PROBLEM DESCRIPTION
Please write out all of the records below exactly as they appear.

** Opening THE DATA block **

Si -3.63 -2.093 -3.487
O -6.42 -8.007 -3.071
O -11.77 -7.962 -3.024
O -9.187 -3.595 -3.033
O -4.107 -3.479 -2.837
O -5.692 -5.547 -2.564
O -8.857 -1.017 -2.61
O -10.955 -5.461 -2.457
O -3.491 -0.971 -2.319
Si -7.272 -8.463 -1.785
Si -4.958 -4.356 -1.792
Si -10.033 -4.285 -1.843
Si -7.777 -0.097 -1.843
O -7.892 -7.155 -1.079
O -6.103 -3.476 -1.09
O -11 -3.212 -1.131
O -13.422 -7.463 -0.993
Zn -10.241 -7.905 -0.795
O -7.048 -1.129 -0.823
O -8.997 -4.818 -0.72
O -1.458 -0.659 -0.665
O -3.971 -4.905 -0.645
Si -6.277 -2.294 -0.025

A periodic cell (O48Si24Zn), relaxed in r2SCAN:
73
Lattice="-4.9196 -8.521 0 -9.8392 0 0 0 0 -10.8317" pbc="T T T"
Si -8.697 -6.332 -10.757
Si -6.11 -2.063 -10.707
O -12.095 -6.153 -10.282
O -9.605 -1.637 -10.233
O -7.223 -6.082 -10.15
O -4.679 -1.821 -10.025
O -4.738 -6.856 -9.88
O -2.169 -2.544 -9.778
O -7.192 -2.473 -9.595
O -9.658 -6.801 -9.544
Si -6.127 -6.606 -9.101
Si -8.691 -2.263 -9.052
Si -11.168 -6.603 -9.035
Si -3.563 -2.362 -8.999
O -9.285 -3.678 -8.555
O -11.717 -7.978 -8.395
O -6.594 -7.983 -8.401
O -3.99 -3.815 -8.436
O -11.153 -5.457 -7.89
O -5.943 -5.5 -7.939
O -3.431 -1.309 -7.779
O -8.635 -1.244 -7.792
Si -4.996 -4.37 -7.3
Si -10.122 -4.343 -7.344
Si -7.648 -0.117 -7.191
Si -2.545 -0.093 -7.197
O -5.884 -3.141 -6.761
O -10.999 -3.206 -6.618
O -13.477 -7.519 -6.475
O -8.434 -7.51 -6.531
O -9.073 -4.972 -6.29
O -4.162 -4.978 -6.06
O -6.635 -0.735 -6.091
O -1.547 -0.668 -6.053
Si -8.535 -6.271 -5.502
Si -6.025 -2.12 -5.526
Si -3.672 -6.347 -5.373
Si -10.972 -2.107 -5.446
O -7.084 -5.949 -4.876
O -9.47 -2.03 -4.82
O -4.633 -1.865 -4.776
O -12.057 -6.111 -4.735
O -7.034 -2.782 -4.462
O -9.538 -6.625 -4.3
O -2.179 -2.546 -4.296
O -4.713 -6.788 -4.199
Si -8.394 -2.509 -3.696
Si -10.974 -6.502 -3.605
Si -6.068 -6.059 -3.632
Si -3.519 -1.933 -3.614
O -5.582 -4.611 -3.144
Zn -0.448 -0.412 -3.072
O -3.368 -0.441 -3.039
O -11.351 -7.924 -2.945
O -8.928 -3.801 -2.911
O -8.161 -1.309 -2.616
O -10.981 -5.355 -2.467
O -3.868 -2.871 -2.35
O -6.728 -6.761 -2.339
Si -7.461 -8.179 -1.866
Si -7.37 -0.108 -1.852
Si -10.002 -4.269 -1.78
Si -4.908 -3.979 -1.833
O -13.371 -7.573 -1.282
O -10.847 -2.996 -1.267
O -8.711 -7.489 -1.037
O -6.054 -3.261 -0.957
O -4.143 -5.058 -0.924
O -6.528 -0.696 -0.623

** Closing THE DATA block **

REPLY
Si -3.63 -2.093 -3.487
O -6.42 -8.007 -3.071
O -11.77 -7.962 -3.024
O -9.187 -3.595 -3.033
O -4.107 -3.479 -2.837
O -5.692 -5.547 -2.564
O -8.857 -1.017 -2.61
O -10.955 -5.461 -2.457
O -3.491 -0.971 -2.319
Si -7.272 -8.463 -1.785
Si -4.958 -4.356 -1.792
Si -10.033 -4.285 -1.843
Si -7.777 -0.097 -1.843
O -7.892 -7.155 -1.079
O -6.103 -3.476 -1.09
O -11 -3.212 -1.131
O -13.422 -7.463 -0.993
Zn -10.241 -7.905 -0.795
O -7.048 -1.129 -0.823
O -8.997 -4.818 -0.72
O -1.458 -0.659 -0.665
O -3.971 -4.905 -0.645
Si -6.277 -2.294 -0.025

A periodic cell (O48Si24Zn), relaxed in r2SCAN:
73
Lattice="-4.9196 -8.521 0 -9.8392 0 0 0 0 -10.8317" pbc="T T T"
Si -8.697 -6.332 -10.757
Si -6.11 -2.063 -10.707
O -12.095 -6.153 -10.282
O -9.605 -1.637 -10.233
O -7.223 -6.082 -10.15
O -4.679 -1.821 -10.025
O -4.738 -6.856 -9.88
O -2.169 -2.544 -9.778
O -7.192 -2.473 -9.595
O -9.658 -6.801 -9.544
Si -6.127 -6.606 -9.101
Si -8.691 -2.263 -9.052
Si -11.168 -6.603 -9.035
Si -3.563 -2.362 -8.999
O -9.285 -3.678 -8.555
O -11.717 -7.978 -8.395
O -6.594 -7.983 -8.401
O -3.99 -3.815 -8.436
O -11.153 -5.457 -7.89
O -5.943 -5.5 -7.939
O -3.431 -1.309 -7.779
O -8.635 -1.244 -7.792
Si -4.996 -4.37 -7.3
Si -10.122 -4.343 -7.344
Si -7.648 -0.117 -7.191
Si -2.545 -0.093 -7.197
O -5.884 -3.141 -6.761
O -10.999 -3.206 -6.618
O -13.477 -7.519 -6.475
O -8.434 -7.51 -6.531
O -9.073 -4.972 -6.29
O -4.162 -4.978 -6.06
O -6.635 -0.735 -6.091
O -1.547 -0.668 -6.053
Si -8.535 -6.271 -5.502
Si -6.025 -2.12 -5.526
Si -3.672 -6.347 -5.373
Si -10.972 -2.107 -5.446
O -7.084 -5.949 -4.876
O -9.47 -2.03 -4.82
O -4.633 -1.865 -4.776
O -12.057 -6.111 -4.735
O -7.034 -2.782 -4.462
O -9.538 -6.625 -4.3
O -2.179 -2.546 -4.296
O -4.713 -6.788 -4.199
Si -8.394 -2.509 -3.696
Si -10.974 -6.502 -3.605
Si -6.068 -6.059 -3.632
Si -3.519 -1.933 -3.614
O -5.582 -4.611 -3.144
Zn -0.448 -0.412 -3.072
O -3.368 -0.441 -3.039
O -11.351 -7.924 -2.945
O -8.928 -3.801 -2.911
O -8.161 -1.309 -2.616
O -10.981 -5.355 -2.467
O -3.868 -2.871 -2.35
O -6.728 -6.761 -2.339
Si -7.461 -8.179 -1.866
Si -7.37 -0.108 -1.852
Si -10.002 -4.269 -1.78
Si -4.908 -3.979 -1.833
O -13.371 -7.573 -1.282
O -10.847 -2.996 -1.267
O -8.711 -7.489 -1.037
O -6.054 -3.261 -0.957
O -4.143 -5.058 -0.924
O -6.528 -0.696 -0.623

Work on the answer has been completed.